Every year, fewer and fewer Holocaust survivors remain alive to share their experiences.

On Thursday night, Holocaust survivor Michael Herskovitz was brought to Penn’s campus by the Hillel Holocaust Education Committee to tell his story.

“I don’t know how I survived,” Herskovitz said. “But I did, and that’s why I want the world to know what happened.”

“There are so few survivors left,” said College junior Lianna Brenner, one of the leaders of the Holocaust Education Committee. “It’s really important to honor the stories of the survivors while they’re still alive.”

Herskovitz described his life in Czechoslovakia before the war and his experiences in various concentration camps.

“Deep inside I knew that I would never go home,” he said. “I just lived to get to the next meal.”

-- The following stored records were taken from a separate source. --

Computed values

TaNi2 in I4/mmm, r²SCAN geometry by r²SCAN (remark: the lattice has imaginary phonons at 295 K in one or more functionals) -> product of bulk resistivity and electron mean free path for current along a, with constant mean free path 12.4 ×10⁻¹⁶ Ω m², resistivity–mean free path product for transport along c, constant-λ approximation 16.3 ×10⁻¹⁶ Ω m², ρλ product (constant mean free path, from the direction-averaged conductivity) 13.4 ×10⁻¹⁶ Ω m²
aqueous-phase reaction of OH⁻ and N(CH3)4⁺ with the silicon cluster model SiH(SiH3)2-SiH3 that breaks the Si–Si bond, 3 more waters included explicitly, 1 mol dm⁻³ etchant with its components already associated, proceeds associatively by LC-ωPBE-D3(BJ)/SMD//B3LYP-D4 (remark: this method missed its lab check; the change with temperature is unreliable) -> log10 of the Eyring rate constant per bond (s⁻¹) at 80 °C and 1 M preassociated etchant 0.6
one Ti atom on free-standing monolayer InSe with one Se vacancy in the upper face, at the transition state for passing through by r2SCAN+rVV10 -> distortion energy of the sheet 2.84 eV
cyclo[C(CHC)CCHCHCH]* → cyclo[C(CHC)CCCHCH]* + H* on the Al-terminated (100) surface of RuAl by harmonic transition-state theory on rev-vdW-DF2 (remark: this method missed its lab check on barriers) -> log10 of the rate constant of the forward reaction in s⁻¹ at 200 °C -0.8, log10 of the rate constant of the forward reaction in s⁻¹ at 300 °C 1.8, log10 of the rate constant of the forward reaction in s⁻¹ at 400 °C 3.6, log10 of the backward rate constant in site⁻¹ s⁻¹ at 300 °C and unit coverages 3.5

Computed values

r2SCAN+U shifted to the HSE06 gap predicts that CaMg14NiO16 (Pmmm) has an index of refraction along a at a wavelength of 589 nm of 1.75, an index of refraction for b-polarized light (589 nm) of 1.73 and a refractive index along the c axis at 589 nm of 1.73.

r2SCAN meta-GGA gives rock-salt LaO (Fm-3m) a daylight transmittance of a 10 nm film of 73 % and a mean interband ε″ (800–2500 nm) of 0.79.

r2SCAN+rVV10 predicts that In2AsP (I-42d) has an electron DOS effective mass of 0.046 m0, a Nc at 300 K of 2.4e+17 per cm³, an energy of the next conduction band above the lowest one of 1.17 eV, a mh of 0.46 m0, a hole DOS effective mass of 1.1 m0 and an effective density of states at the valence band edge at 300 K of 3e+19 per cm³.

r2SCAN meta-GGA predicts that La2Ir3AuSn4 (P-4m2) has a number of electrons in occupied 5d states per La atom of 2.1, a centre of gravity of the occupied La 5d states with respect to the Fermi energy of -2.38 eV, a number of electrons in occupied 4f states per La atom of 0.2, a centre of gravity of the occupied La 4f states with respect to the Fermi energy of -1.67 eV, a number of electrons in occupied 5d states per Ir atom of 8.2 and a centre of gravity of the occupied Ir 5d states with respect to the Fermi energy of -2.41 eV.

r2SCAN+U gives MnH2P2O7 (C2/c) an antiferromagnetic ordering temperature of 3.6 K, a MFA critical temperature Tc of 5.2 K, a paramagnetic Curie temperature θp of -5.9 K, a spin wave (SW) bandwidth WSW of 0.57 meV, a speed of the fastest magnons of 0.38 km s⁻¹ and a magnon velocity (minimum) of 0.10 km s⁻¹.

r2SCAN meta-GGA gives RbNaN4 (I41/amd) a mean Rb Bader volume of 25.6 Å³, a mean Na Bader volume of 8.7 Å³ and a mean N Bader volume of 17.5 Å³.

r2SCAN meta-GGA predicts that Ni9Zn2Ge (P4/mmm) has a ρ × λ (worst axis) of 16.2 ×10⁻¹⁶ Ω m² and a spin polarization P of the electric current of 19 %.

HSE06 hybrid DFT gives Ag6Mo2O7ClF3 (P3m1) a theoretical band gap of 3.1 eV.

r2SCAN meta-GGA gives Zr4PdSi (P4/mcc) a volume of 20 Å³/atom.

HSE06 hybrid DFT gives K3NaPu2Se6 (C2/m) a theoretical band gap of 1.3 eV.

r2SCAN meta-GGA gives Sc3Mn2RhSi3 (Amm2) a number of electrons in occupied 3p states per Si atom of 3.4 and a centre of gravity of the occupied Si 3p states with respect to the Fermi energy of -3.06 eV.

r2SCAN meta-GGA predicts that Gd3Pt5 (P-62m) has a N(EF) of 0.37 per eV per atom.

Herskovitz is one of 31 Holocaust survivors and liberators who travel around the country as part of the Holocaust Awareness Museum’s mission to educate students about the Holocaust. This year, the museum brought speakers to 250 schools in the United States, reaching about 23,000 students.

“You are the last generation to hear an eyewitness speak to you,” said Phil Holtje, the Holocaust Awareness Museum’s program director, who introduced Herskovitz to the students who attended the speech.

This point was emphasized again by Herskovitz’s wife, Tonya.

“We are depending on you to go forward and tell everyone about the Holocaust,” she said. “You can never let it happen again.”

Herskovitz’s speech was just one event organized by the Holocaust Education Committee in order to commemorate Holocaust Memorial Day. Last night, students shared poems and stories about their personal connections to the Holocaust in the Shotel-Dubin Auditorium in Hillel.

Students also read the names of Holocaust victims aloud on College Green today from 10 a.m. to 2 p.m.

“We wanted people to be able to relate to a name,” said College senior Cindy Berman, one of the organizers of the event.

“Six million is too big of a number to comprehend,” said College freshman Farrel Levenson, who attended Herskovitz’s speech. “It’s an honor to be able to hear about the Holocaust firsthand and to witness the strength of someone who went through it.”

“The Holocaust is not just Jewish history, it’s world history,” Herskovitz said. “Tell the world what the world went through so that it will never happen again.”